• EXERCISE AIM
Search the listing below for the word "polycrystalline" and return each line that contains it.

• PROVIDED ENTRIES
- D022 tantalum trialuminide in I4/mmm, No. 139: RPBE volume 16.3 Å³ per atom; vs measured: volume = 15.75 Å³/atom (293 K, diffraction)
- TaVO$_5$ in P2$_1$/m, No. 11: PET-OMat-S (machine-learned potential) volume 13.3 Å³ per atom; vs measured: TaVO5 (Pnma): volume = 16.19 Å³/atom (diffraction)
- BaSrZrTiO$_6$ in Pmm2, No. 25, +3% (001) biaxial strain: MACE-MPA-0 (machine-learned potential) volume 14.7 Å³ per atom
- HfMoVC$_2$ in R3m, No. 160: DFT (PBEsol) volume 11.8 Å³ per atom
- YCd$_3$ in Fm$\bar{3}$m, No. 225: r2SCAN meta-GGA volume 22.7 Å³ per atom; vs measured: volume = 25.45 Å³/atom (diffraction)
- MgCd$_2$Hg$_3$S$_6$ in P3m1, No. 156: SevenNet-l3i5 (machine-learned potential) volume 26.1 Å³ per atom
- wurtzite cuprous chloride in P6$_3$mc, No. 186: r2SCAN meta-GGA volume 19.4 Å³ per atom; vs measured: volume = 21.25 Å³/atom (diffraction)
- ordered Mg$_{0.8}$Cd$_{0.2}$S in R3m, No. 160: DFT (PBE) volume 23.6 Å³ per atom
- Pb$_2$HfZrO$_6$ in P4mm, No. 99, +1% (100) biaxial strain: DFT (PBEsol) volume 14.5 Å³ per atom
- Si$_4$CGe$_3$ in Amm2, No. 38, -1.6% [010] uniaxial strain: PBE+D3(BJ) volume 18.1 Å³ per atom
- GeSn$_2$C$_3$ in P3m1, No. 156: rev-vdW-DF2 volume 15.3 Å³ per atom
- Hf$_7$CN$_6$ in R$\bar{3}$m, No. 166, +1% (0001) biaxial strain: r2SCAN meta-GGA volume 11.8 Å³ per atom
- ordered Sn$_{0.625}$Ge$_{0.375}$O in Imm2, No. 44, +0.75% (001) biaxial strain: r²SCAN+rVV10 volume 16.1 Å³ per atom
- β-quartz germania: rigid-ion Morse (force field) volume 17.1 Å³ per atom; vs measured: GeO2 (P42/mnm): volume = 9.26 Å³/atom (diffraction)
- sodium tetrathiostannate in P$\bar{4}$2$_1$c, No. 114, +1% [110] uniaxial strain: PET-OMAD-S (machine-learned potential) volume 23.6 Å³ per atom
- novgorodovaite (CaCH$_2$O$_3$Cl), -1% (001) biaxial strain: DFT (PBE) volume 12.2 Å³ per atom; vs measured: unstrained CaCH2O3Cl (C2/m): volume = 11.88 Å³/atom (diffraction)
- ZnTaO$_3$ in Pm$\bar{3}$m, No. 221: DFT (PBEsol) volume 12.4 Å³ per atom
- Ge2SbGaTe5 in P3m1, -0.75% biaxial strain in the (0001) plane: rev-vdW-DF2 volume 28.1 Å³ per atom
- ordered Hf$_{0.25}$Zr$_{0.75}$O$_2$ in Pmm2, No. 25, +2% (010) biaxial strain: DFT (PBE) volume 11.8 Å³ per atom
- In$_2$GaAlO$_6$ in P$\bar{6}$m2, No. 187, P = 3 GPa: DFT (PBE) volume 11.4 Å³ per atom
- ordered CdSe$_{0.875}$Te$_{0.125}$ in C2/m, No. 12: PET-OMAD-S (machine-learned potential) volume 23.0 Å³ per atom
- Hf3TiO8 in P-4m2: MACE-MPA-0 (machine-learned potential) volume 11.0 Å³ per atom
- HfTi$_2$VO$_8$ in Cmm2, No. 35: DFT (PBE) volume 11.0 Å³ per atom
- W$_3$Ag in P2/m, No. 10, +2% (010) biaxial strain: EAM (force field) volume 17.0 Å³ per atom
- ordered Cd$_{0.5}$Zn$_{0.5}$O in P3m1, No. 156: SevenNet-0 (machine-learned potential) volume 14.6 Å³ per atom
- hcp Y in P63/mmc: DFT (PBEsol) volume 31.2 Å³ per atom; vs measured: volume = 33.18 Å³/atom (diffraction)
- W4S3Se5 in Cm: PBE+D3(BJ) volume 19.0 Å³ per atom
- BST50 in R3m, No. 160, +2% (0001) biaxial strain: PBEsol+SOC volume 12.6 Å³ per atom
- sinoite (disilicon dinitride oxide), -3% (010) biaxial strain: PET-OMat-S (machine-learned potential) volume 11.6 Å³ per atom; vs measured: unstrained Si2N2O (Cmc21): volume = 11.82 Å³/atom (diffraction)
- GeBi2Sb2Te7 in P3m1: rev-vdW-DF2 volume 32.5 Å³ per atom
- A15 Nb$_3$Ga in Pm$\bar{3}$n, No. 223: SevenNet-0 (machine-learned potential) volume 17.5 Å³ per atom; vs measured: volume = 17.21 Å³/atom (diffraction)
- FeCuSi$_4$ in R$\bar{3}$m, No. 166: DFT (PBE) volume 13.7 Å³ per atom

Computed values

| compound | symmetry | system | theory | remark | result | experiment |
|---|---|---|---|---|---|---|
| Y2PtAu | Amm2 | - | HSE06 | - | atomic volume 23.0 Å³/atom | - |
| Al3BP3As | Pmm2 | -1.5% biaxial strain in the (001) plane | r2SCAN | without LO-TO splitting | highest optical phonon frequency at Γ 648 1/cm | - |
| PtCuPSe2 | No. 36 | on the lattice of PtCuPS2 | HLE17 | - | N(E) within ~0.2 eV of EF 0.087 states/eV per atom | - |
| ordered Cd0.75Hg0.25Te | No. 215 | - | PBEsol | - | calculated direct gap Eg,dir 0.247 eV | Cd0.75Hg0.25Te (alloy, F-43m): optical gap = 1.03 eV (film, electrodeposited, annealed at 300 C, optical absorption) |
| In5P2Bi3 | I-4m2 | - | r2SCAN+D3(BJ)-ATM | - | formation enthalpy -0.10 eV/atom | - |
| CoInSn4 | P4/mmm | on the lattice of CoAuSn4 | HSE06 | - | calculated electronic band gap 0.00 eV | - |
| MgYIr2Ga2 | No. 164 | - | MACE-MPA-0 (machine-learned potential) | - | elastic stiffness constant C44 38.55 GPa; Poisson's ratio (Voigt–Reuss–Hill average) 0.323; vL (polycrystal) 3.878 km s⁻¹; speed of sound (shear waves, polycrystal) 1.984 km s⁻¹; Debye temperature (elastic) 252.7 K | - |
| VSnS2Se2 | No. 164 | -2% biaxial strain in the (0001) plane | optB86b-vdW+SOC | - | net magnetization 0.17 μB per atom | - |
Formula & Space group & Case & Theory & Remark & Formation energy E$_f$ [eV] \\
\hline
HfMg$_2$O$_4$ & Fd$\bar{3}$m, No. 227 & neutral V$_\text{Mg}$, 28-atom cell, from the pure elements & HSE06 hybrid DFT & doubtful: it includes the strain energy of another functional's geometry & 10.1 \\
Cd6S2Se3Te & P3m1 & neutral Se interstitial, 48-atom cell, from the pure elements & DFT-LDA & doubtful: it includes the strain energy of another functional's geometry & 1.2 \\
CuN$_3$C$_3$H$_4$Cl & P$\bar{1}$, No. 2 & neutral Cu$_\text{i}$, 24-atom cell, from the pure elements & rVV10 & - & 2.5 \\
WNbO$_4$ & I4$_1$md, No. 109 & neutral W$_\text{Nb}$, 36-atom cell, from the pure elements & r2SCAN meta-GGA & - & 2.1 \\
Pd7In3 & C2/m & neutral Pd-on-In antisite (next to 12 Pd), 30-atom cell, Pd-rich & r2SCAN meta-GGA & - & 0.0 \\
Sn$_3$Ta$_2$Se$_{10}$ & P$\bar{3}$m1, No. 164 & neutral Li$_\text{i}$, 45-atom cell, from the pure elements & HSE06+D3(BJ) & doubtful: it includes the strain energy of another functional's geometry & -1.6 \\
HfK$_2$PoO$_6$ & Fm$\bar{3}$m, No. 225 & neutral V$_\text{K}$, 30-atom cell, from the pure elements & r2SCAN meta-GGA & - & 5.2 \\
Zn$_6$Cu$_5$Pd & Cmmm, No. 65 & neutral V$_\text{Cu}$ (site 2 of 3), 36-atom cell, from the pure elements & PET-OMat-S (machine-learned potential) & - & 0.6 \\
Sr$_2$HgPBi & P2$_1$/m, No. 11 & neutral V$_\text{Bi}$, 30-atom cell, from the pure elements & HSE06 hybrid DFT & doubtful: it includes the strain energy of another functional's geometry & 1.8 \\
FeAcNaH$_6$ & P3m1, No. 156 & neutral H$_\text{i}$, 27-atom cell, from the pure elements & DFT-LDA & doubtful: it includes the strain energy of another functional's geometry & 0.1 \\
SrAg2Zn & R3m & neutral Zn vacancy, 32-atom cell, from the pure elements & r2SCAN meta-GGA & doubtful & 0.7 \\
ZnLiCl$_3$ & - & neutral V$_\text{Cl}$ (2-fold site) in a sheet, 40-atom cell, from the pure elements & HSE06 hybrid DFT & doubtful: it includes the strain energy of another functional's geometry & 3.7 \\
We ran WC on InBi (Pmmn) (-3% biaxial strain in the (001) plane) and found that its density of states at the Fermi level is 0.458 states/eV per atom.
When tetramanganese nitride (Mn4N) (Pm-3m) (+1.2% biaxial strain in the (111) plane) is calculated with DFT-PBEsol, the density of states at the Fermi level is 1.076 states/eV per atom, the spin polarisation near the Fermi level is 61.83 %, the largest spin moment on one atom is 3.048 μB, the energy relative to the unstrained cell is 4.404 meV/atom and the mean in-plane stress, positive in tension is 5.543 GPa. In experiments on unstrained Mn4N (Pm-3m), the ordered moment is 0.9 μB (for Mn, face-centre site).
When MnFePt6 (P4/mmm) is calculated with DFT-PBEsol, the density of states at the Fermi level is 0.781 states/eV per atom, the spin polarisation near the Fermi level is 7.54 % and the largest spin moment on one atom is 3.745 μB.
When Au4PbSnP4 (Amm2) (at 2 GPa) is calculated with DFT-PBE, the density of states at the Fermi level is 0.344 states/eV per atom.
First-principles data

r2SCAN+rVV10 predicts that InSb2Se6 (P-31m, No. 162) has a calculated band gap of 0.0 eV. DD-r2SCANH with spin-orbit coupling gives Tl3CdBr2Cl3 (C2/m, No. 12) a calculated band gap of 3.3 eV. hybrid DFT (HSE06) predicts that Ba3Ir2O9 (P-3m1, No. 164) has a calculated band gap of 2.0 eV. HSE06+D3 predicts that Hg2CdSe2S (Cmc21) has a calculated band gap of 0.7 eV. GW (G0W0@r2SCAN) predicts that Zn19SnTe20 (I-4) (start: r²SCAN) has a calculated band gap of 1.6 eV. DFT (r2SCAN) predicts that Ni3Pt13Cu2 (P31m, No. 157) has a calculated band gap of 0.0 eV. hybrid DFT (HSE06) predicts that Mg8Mo16O55Te (P1) has a calculated band gap of 2.7 eV. hybrid DFT (HSE06) predicts that orthorhombic LaFeO3 (Pnma) has a calculated band gap of 3.7 eV. hybrid DFT (HSE06) gives AlBN2 (Pna21, No. 33) a calculated band gap of 6.3 eV. hybrid DFT (HSE06) gives Al3SbTe3 (C2221, No. 20) a calculated band gap of 1.9 eV. DFT (r2SCAN) gives Cs10Si4Te3 (R3m, No. 160) a calculated band gap of 1.6 eV. hybrid DFT (HSE06) gives Si5O9Te (P21, No. 4) a calculated band gap of 4.2 eV.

{"compound": "tetragonal CdCu₂I₄", "space_group": "I4̄2m", "method": "PBEsol", "conduction-band effective mass [m0]": 0.20}
{"compound": "tetragonal Ba₄CuAuSb₂", "space_group": "P4/mmm", "method": "r2SCAN", "conduction-band effective mass [m0]": 0.19}
{"compound": "orthorhombic GeS", "space_group": "Pnma", "system": "+5.4% shear strain between [100] and [010]", "method": "vdW-DF2", "conduction-band effective mass [m0]": 0.42}
{"compound": "double perovskite NaLa₂TaO₆", "system": "(100) biaxial strain, ε = +1.6%", "method": "PBEsol", "remark": "doubtful", "conduction-band effective mass [m0]": 1.42}
{"compound": "hexagonal WMo₃Se₈", "space_group": "P6̄m2", "method": "rev-vdW-DF2", "conduction-band effective mass [m0]": 0.56}
{"compound": "tetragonal NaAlSiS₄", "space_group": "I4̄", "system": "fixed AgAlSiS₄ cell", "method": "PBEsol+D3(BJ)", "conduction-band effective mass [m0]": 0.72}
{"compound": "monoclinic ScBr₂I", "space_group": "C2/m", "system": "(001) biaxial strain, ε = +2.4%", "method": "HSE06+D3", "remark": "doubtful", "conduction-band effective mass [m0]": 1.53}
{"compound": "POBr3", "space_group": "Aem2", "method": "r2SCAN", "conduction-band effective mass [m0]": 1.46}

Computed values

We ran DD-r²SCANH with spin-orbit coupling on Cs$_{3}$BP$_{2}$ (C2/c) and found that its calculated bandgap is 3.24 eV.
We ran HSE06 on CsSnVO$_{4}$ (P3m1) and found that its calculated direct gap E$_{g}$^dir is 4.13 eV.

Calculated properties

## BaKSb (P6₃/mmc, hexagonal)
DFT-PBEsol results
G_VRH: 13.94 GPa
E_VRH: 34.98 GPa
stiffness matrix element C11: 50.61 GPa
stiffness matrix element C12: 28.87 GPa
stiffness matrix element C13: 8.74 GPa
stiffness matrix element C33: 33.05 GPa

## Na₂SiGeH₆ (Pm, monoclinic)
MACE-MPA-0+D3(BJ) (machine-learned potential) results
G_VRH: 9.49 GPa
E_VRH: 24.64 GPa
polycrystalline Poisson's ratio ν (Hill average): 0.298
isotropic aggregate VP: 4.115 km/s
transverse wave speed cT in a polycrystalline solid: 2.206 km/s
Debye temperature (elastic): 311.9 K

## sodalite-type magnesium oxide
DFT-r2SCAN results
G_VRH: 36.30 GPa
E_VRH: 97.64 GPa
stiffness matrix element C11: 202.8 GPa
stiffness matrix element C12: 55.93 GPa
stiffness matrix element C44: 21.70 GPa
observed: MgO (Fm-3m): Young's modulus 310 GPa (ceramic, typical value); MgO (periclase, Fm-3m): shear modulus 130.3 GPa (298 K)

## FeBa₂H₆ (Fm-3m, cubic)
PET-OMat-S (machine-learned potential) results
G_VRH: 21.61 GPa
E_VRH: 55.20 GPa
stiffness matrix element C11: 78.44 GPa
stiffness matrix element C12: 22.64 GPa
stiffness matrix element C44: 18.20 GPa
polycrystalline Poisson's ratio ν (Hill average): 0.277

## RuMoNb (P4/nmm, tetragonal)
SevenNet-l3i5 (machine-learned potential) results
G_VRH: 41.39 GPa
E_VRH: 116.8 GPa
stiffness matrix element C11: 251.8 GPa
stiffness matrix element C12: 211.4 GPa
stiffness matrix element C13: 194.9 GPa
stiffness matrix element C33: 277.2 GPa

## In₃AlO₆ (R3, rhombohedral)
DFT-PBEsol results
G_VRH: 76.80 GPa
E_VRH: 201.4 GPa
stiffness matrix element C11: 319.2 GPa
stiffness matrix element C12: 155.5 GPa
stiffness matrix element C13: 110.6 GPa

## Al₃PtLa₂ (R-3m, rhombohedral)
MACE-MPA-0 (machine-learned potential) results
G_VRH: 38.24 GPa
E_VRH: 98.14 GPa
stiffness matrix element C11: 122.3 GPa
stiffness matrix element C12: 48.23 GPa
stiffness matrix element C13: 54.36 GPa
stiffness matrix element C33: 120.9 GPa

## SnCdPb₂Te₄ (R-3m, rhombohedral)
PET-OMat-S (machine-learned potential) results
G_VRH: 12.53 GPa
E_VRH: 33.93 GPa
stiffness matrix element C11: 52.65 GPa
stiffness matrix element C12: 31.89 GPa
stiffness matrix element C13: 30.88 GPa
stiffness matrix element C33: 55.12 GPa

• RESPONSE AREA
polycrystalline Poisson's ratio ν (Hill average): 0.298
transverse wave speed cT in a polycrystalline solid: 2.206 km/s
polycrystalline Poisson's ratio ν (Hill average): 0.277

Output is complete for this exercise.